Posted March. 17, 2007 07:43,   


A retiree in his 60s has been living in an apartment in Apgujeong-dong, Gangnam-gu of Seoul for 27 years since the apartment buildings were built in 1979. He is about to face a financial crisis as he will have to pay property holding taxes of more than $1,000 a month, although his fixed income is $2,100 a month. Moving to another neighborhood away from children, old friends, and the church or the temple that one has been attending for a long time is a very stressful thing for many elderly. Relocating is nonetheless easier for middle-aged people, as it is usually directly related to their children’s schools and their work.

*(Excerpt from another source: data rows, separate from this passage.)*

Simulation summary

Co3Zn (Fm-3m), (100) facet, alternate slab termination by r2SCAN -> surface energy 2.23 J/m²
Fe2Co3Ge (P-3m1), (11-20) facet by r2SCAN -> surface energy 2.24 J/m²
BaSr3Ag4Bi4 (C2/m), (001) facet by r2SCAN+rVV10 -> surface energy 0.69 J/m²
RbK2LiGe2Si2 (Pmmn), (110) facet by r2SCAN -> surface energy 0.24 J/m²
MgB4O6F2 (P41212), (001) facet by r2SCAN+rVV10 -> surface energy 0.81 J/m²
IrAlSi (Pnma), (301) facet by r2SCAN -> surface energy 1.16 J/m²
VP (vanadium phosphide) (I41md), (102) facet by r2SCAN -> surface energy 2.24 J/m²
Cr4Pd (I4/m), (121) facet by r2SCAN+rVV10 -> surface energy 2.27 J/m²
In2SbAs (P3m1), (11-21) facet by r2SCAN+rVV10 -> surface energy 0.65 J/m²
Li2VMo3N6 (P63/mcm), (11-20) surface by r2SCAN -> surface energy 2.39 J/m²
Cs4MnCl6 (P4/mnc), (301) facet by r2SCAN+U+rVV10 (remark: perhaps lowered by a distortion) -> surface energy 0.23 J/m²
Nb10V14InSn7H2 (Cmmm), (110) facet by r2SCAN -> surface energy 1.84 J/m²
Mn2BeSi3 (P4mm), (001) facet, spin-restricted by r2SCAN (remark: may be polar) -> surface energy 2.62 J/m²
Hg2SnSiAs4 (I-4), (101) facet by r2SCAN+rVV10 -> surface energy 0.67 J/m²
LiO2 (Pbca), (100) surface by r2SCAN (remark: perhaps lowered by a distortion) -> surface energy 0.13 J/m²
TiNb2O6 (P321), (11-21) facet by r2SCAN -> surface energy 1.07 J/m²
ZnSnSb2 (zinc tin antimonide) (I-42d), (213) facet by r2SCAN+rVV10 (remark: may be polar) -> surface energy 0.71 J/m²
HfMnSiH (P4/nmm), (103) surface by r2SCAN -> surface energy 1.65 J/m²
Cs3AgI2 (P-3m1), (10-10) facet by r2SCAN -> surface energy 0.15 J/m²
YRhSb (Pnma), (101) facet by r2SCAN -> surface energy 1.12 J/m²
TcAlC2 (P63/mmc), (10-14) facet by r2SCAN -> surface energy 2.65 J/m²
blue vitriol (CuSO4·5H2O), (102) facet by r2SCAN+rVV10 -> surface energy 0.31 J/m²
CsPN2 (C2/c), (010) facet by r2SCAN -> surface energy 0.19 J/m²
Mo4As3 (C2/m), (20-1) facet by r2SCAN (remark: perhaps lowered by a distortion) -> surface energy 1.28 J/m²
SbAs (antimony arsenide) (R-3m), (0001) facet by r2SCAN+D4 -> surface energy 0.24 J/m²
pyrite-type iron diselenide, (100) facet, spin-restricted by r2SCAN+rVV10 -> surface energy 1.20 J/m²
LiBi2OsO6 (R3), (20-25) surface by r2SCAN -> surface energy 0.70 J/m²
Fe3IrO6 (Ia-3), (110) facet by r2SCAN -> surface energy 1.46 J/m²
ZrOsSi (P-62m), (11-22) surface by r2SCAN -> surface energy 2.50 J/m²
Zn2SiO4 (P4122), (112) surface by r2SCAN -> surface energy 1.31 J/m²
LiFe2Mo3N6 (Cmcm), (012) surface by PBEsol -> surface energy 2.06 J/m²
Sr2Tc3O8 (Cmmm), (102) surface by r2SCAN -> surface energy 1.54 J/m²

Computed values

| crystal | symmetry | functional | Fermi-level density of states [per eV per atom] |
|---|---|---|---|
| orthorhombic Zr3NiIr2GaAl2 | No. 38 | r²SCAN | 0.41 |
| MgCu2Al5 | Immm | r²SCAN | 0.25 |
| orthorhombic Ca4PtGa3 | No. 25 | r²SCAN | 0.56 |
| cubic La3TlC | No. 221 | r²SCAN | 0.55 |
| tetragonal NdScGe | No. 139 | r²SCAN | 0.49 |
| hexagonal Sr6PdSb2 | No. 189 | r2SCAN+rVV10 | 0.40 |
| Pd3AuBi | P21/m | r²SCAN | 0.43 |
| monoclinic Sr2Au7Ga2 | No. 12 | r²SCAN | 0.38 |
| tetragonal Cu5ZnGa2 | No. 139 | r²SCAN | 0.26 |
| orthorhombic CaNiPdAl5 | No. 44 | r²SCAN | 0.31 |
| monoclinic Ca3ZrNb2N6 | No. 12 | r²SCAN | 0.31 |
| orthorhombic Y2CoPdGe4 | No. 38 | r²SCAN | 0.38 |
| rhombohedral Ca4PtAu2 | No. 166 | r²SCAN | 0.57 |
| tetragonal Ca5AuSi2 | No. 140 | r²SCAN | 0.50 |
| tetragonal Ti3Ni2Ru | No. 123 | r²SCAN | 0.84 |
| tetragonal BaAg2BSe4 | No. 121 | r²SCAN | 0.47 |
| tetragonal Mg3Pd4Zn4 | No. 139 | r²SCAN | 0.32 |
| cubic Rh7Ga | No. 225 | r²SCAN | 0.91 |
| Sc2Zr4N3S3 | C2/c | r²SCAN | 0.37 |
| tetragonal MoPt9In2 | No. 123 | r²SCAN | 0.44 |
| tetragonal MnIr2Pt | No. 123 | r²SCAN | 0.68 |
| monoclinic ZrTi4Co | No. 12 | r²SCAN | 0.85 |
| PrCo2Al8 | Pbam | r²SCAN | 0.36 |
| ScRuCuGa | F-43m | r²SCAN | 0.53 |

Computed values

1. GeSi₃ (space group P3m1, #156): PBEsol (remark: without LO-TO splitting) highest zone-center phonon frequency 490 cm-1; vs lab value: Si0.75Ge0.25 (diamond-type random alloy, Fd-3m): highest zone-centre phonon 502 cm⁻¹ (film, 300 K, Raman scattering)
2. CoPt (space group Pm-3m, #221): revTPSS formation energy 0.1 eV/atom; vs lab value: CoPt (P4/mmm): formation enthalpy -26.8 kJ/mol (ordered)
3. LaLiOS (space group P4/nmm, #129): MACE-MPA-0 (machine-learned potential) volume 18 Å³/atom
4. L12 NiPt₃ (space group Pm-3m, #221): PET-OMat-S (machine-learned potential) (remark: not the ground state) volume 15 Å³/atom
5. B1 OSr, [001] axis strained uniaxially by -2%: SCAN energy relative to the unstrained cell 3.971 meV/atom, uniaxial stress, positive in tension -3.768 GPa
6. SiO2 (space group P6422), -1.2% uniaxial strain along [1-100]: Vashishta (force field) energy relative to the unstrained cell 0.400 meV/atom, uniaxial stress, positive in tension -0.813 GPa
7. Al₃AsGa₃P₅ (space group Pmm2, #25), [100] axis strained uniaxially by -0.5%: PBE longest distance from Al to its first shell of neighbours 2.463 Å, mean transverse strain 0.112 %
8. AsB₃InN₃ (space group P3m1, #156): rSCAN density of states within about 0.2 eV of the Fermi level 0.140 states/eV per atom
9. B₃N₄Sc (space group P-43m, #215): PBE formation energy -0.6 eV/atom
10. NbS₄W (space group P-6m2, #187), at 1 GPa: PBE+D3(BJ) density of states within about 0.2 eV of the Fermi level 0.422 states/eV per atom
11. AsSe (space group Fm-3m), on the lattice of AsTe: MACE-MPA-0 (machine-learned potential) shear modulus (Hill average) 22.07 GPa, Young's modulus (Hill average) 53.17 GPa, elastic constant C11 91.72 GPa, elastic constant C12 -0.84 GPa, elastic constant C44 12.76 GPa, Poisson's ratio (Hill average) 0.205; vs lab value: unstrained AsSe (amorphous): Young's modulus 12.96 GPa
12. Mo₄S₄Se₃Te (space group P3m1, #156): GFN1-xTB (tight binding) (remark: doubtful: it relaxed to a cell whose proportions differ from the given one's by over 8%) shear modulus (Hill average) 25.69 GPa, Young's modulus (Hill average) 66.25 GPa, elastic constant C11 139.9 GPa, elastic constant C12 25.58 GPa, elastic constant C13 13.64 GPa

Calculated properties

Ag₂GeTe₂S in Cmc2₁, orthorhombic was studied in PBE0, where its energy relative to the composition-weighted average of Ag₂GeS₃ and Ag₂GeTe₃ in their Cmc21 forms equals 35.3 meV/atom.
OH-terminated amorphous SiO₂ (4.1 OH nm⁻²), reaction C2H2N3* + H* → triazole at a full inhibitor layer of 1,2,4-triazole (bound by triazole + OH* → C2H2N3* + H2O; 3.4 per nm²), 1.45 nm² surface unit cell
functional: HSE06-D3(BJ)//r2SCAN+rVV10
remark: r2SCAN+rVV10 missed its lab check on layers' densities and losses; a lower path may exist; one patch of a glass that a learned potential made; the products lie above the transition state; the slab has a lower form
activation barrier: 0.98 eV

Si(100)(2×1) with two Cl atoms per dimer (one on each Si), etch step (*Si)2(*SiCl)SiCl + H2O(g) → (*Si)2(*SiCl)Si(OH) + HCl(g) (H2O replacing Cl), 1.18 nm² supercell
functional: RPBE//r2SCAN+rVV10
remark: r2SCAN+rVV10 missed its lab check on barriers
activation barrier (from the adsorbed state): 0.94 eV
transition-state energy (relative to the separated reactants): 1.25 eV
reverse barrier (from the adsorbed products): 0.39 eV
overall barrier (largest rise from any state to a later one, desorption included): 1.25 eV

This helps explain why civil workers who are paid with taxpayers’ money should not mockingly tell them to “move out unless you can afford to pay the property holding taxes that have swelled three-fold all at once.” However, Finance Minister Kwon O-kyu made an upsetting remark, saying, “If you sell your house and move to Bundang, you can secure a considerably large sum of cash.” However, Bundang is also one of the seven districts whose real estate prices are the most-overpriced nationwide and where a large portion of its residents are also subject to the comprehensive property taxes. Kwon’s remark was, however, based on President Roh Moo-hyun’s recent remark, “If you move to another place because of property taxes, you will be left with a lot of money even if you pay 10 percent in transfer taxes.” Therefore, what Kwon did was simply repeat what President Roh said like a parrot out of loyalty. However, he is in effect no different from people screaming, “Fire!” while blocking the exits of a theater.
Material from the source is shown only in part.